Conditions later began easing once governance restored pre-incident WETH loan-to-value parameters across Ethereum, Arbitrum, Base, Mantle, and Linea deployments.
More importantly, borrowing activity also gradually normalized as coordinated recovery efforts reduced broader systemic bad debt exposure beneath improving liquidity conditions. However, bridge and restaking dependencies still continue exposing DeFi markets to rapid liquidity contagion risks.
rsETH recovery efforts gradually stabilize DeFi lending markets
As rsETH recovery operations continued to progress, DeFi markets started to shift focus from emergency containment toward gradual liquidity normalization. Earlier recovery milestones had already reduced immediate contagion fears after attacker liquidations stabilized stressed Aave lending positions.

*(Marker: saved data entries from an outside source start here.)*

Q: What does r2SCAN+D3(BJ) give for a 2D sheet of scandium bromide (ScBr3) (space group R-3) (3 layers)?
A: The E_vac − E_CBM is 4.17 eV.

Q: What does HISS+SOC give for the FrSnAs (10-10) surface (space group P63mc) (3.7 Å film)?
A: The E_vac − E_CBM is 2.88 eV.

Q: What does DFT (PBEsol) give for the BiIn2GaS6 (010) surface (space group P21/m) (3.8 Å film)?
A: The E_vac − E_CBM is 3.96 eV.

Q: What does BEEF-vdW give for Se_{F} in a sheet of uranyl fluoride (UO2F2) (1 in 14) (remark: doubtful: the result may have an error that comes from the set-up or the analysis)?
A: The E_vac − E_CBM is 7.83 eV.

Q: What does DFT (PBEsol) give for the Ti2GeO6 (010) surface (space group C2/c) (12.3 Å film)?
A: The E_vac − E_CBM is 3.40 eV.

Q: What does DFT (PBEsol) give for the Rb2GeClBr3 (100) surface (space group Immm) (5.2 Å film)?
A: The E_vac − E_CBM is 2.78 eV.

Q: What does hybrid DFT (HSE06) give for a 2D sheet of Ge2O3 (space group R-3) (1 layer)?
A: The E_vac − E_CBM is 1.63 eV.

Task: estimate the HSEsol result for the ordered Mg0.5Cd0.5O (010) surface (space group Pmmn) (6.7 Å film).
Answer: E_vac − E_CBM 3.12 eV

Q: What does DFT-LDA give for the ordered LaP0.2As0.8 (100) surface (space group Immm) (4.3 Å film)?
A: The E_vac − E_CBM is 2.79 eV.

Q: What does HSE12 give for a (110) surface slab of Cd2ZnSe3 (about 8 Å thick ({21-30} on the underlying hexagonal axes), with S for the outermost Se)?
A: The E_vac − E_CBM is 3.65 eV.

Task: estimate the DFT (r2SCAN) result for the In4GaAs4Sb (010) surface (space group Cm) (8.6 Å film).
Answer: E_vac − E_CBM 3.87 eV

Task: estimate the HSE06@PBE result for a 2D sheet of SnGeSSe (space group P21/m) (2 layers).
Answer: E_vac − E_CBM 3.69 eV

That stabilization strengthened further once KelpDAO and Aave initiated phased refills for roughly 117,132 rsETH across affected recovery reserves. Liquidity conditions also gradually improved as WETH utilization rates retreated from the extreme 99% to 100% stress levels recorded earlier.
Notably, borrowing demand recovered across V3 markets as collateral flexibility returned under easing emergency restrictions. Meanwhile, Aave’s total value locked (TVL) stabilized near $14.5 billion, signaling that users were cautiously resuming normal lending activity. Still, the episode underscored how quickly liquidity shocks can ripple through interconnected DeFi systems.
Aave strengthens defenses as hidden DeFi risks persist
As Aave gradually restores normal lending conditions, deeper concerns around hidden collateral dependencies continue surfacing beneath improving liquidity stability. Earlier rsETH-related stress had erased roughly $6.6 billion from Aave’s TVL during peak contagion fears.
That pressure also exposed nearly $196 million in bad debt despite Aave’s core contracts remaining technically uncompromised throughout the exploit recovery phase.
Governance later responded by proposing major security bounty increases, raising V3 payouts from $1 million to $5 million. The suggested V4 bounty rewards also climbed from $500,000 toward roughly $2.5 million beneath rising systemic caution.

Those measures increasingly reflect growing operational maturity across DeFi governance. However, they also reinforce how lending markets remain heavily exposed to bridge, restaking, and interconnected collateral risks.
Final Summary
- Aave liquidity conditions continue stabilizing as rsETH recovery efforts reduce bad debt exposure and restore broader lending market confidence.
- AAVE still faces persistent bridge and restaking risks despite stronger governance defenses and rising security-focused intervention measures.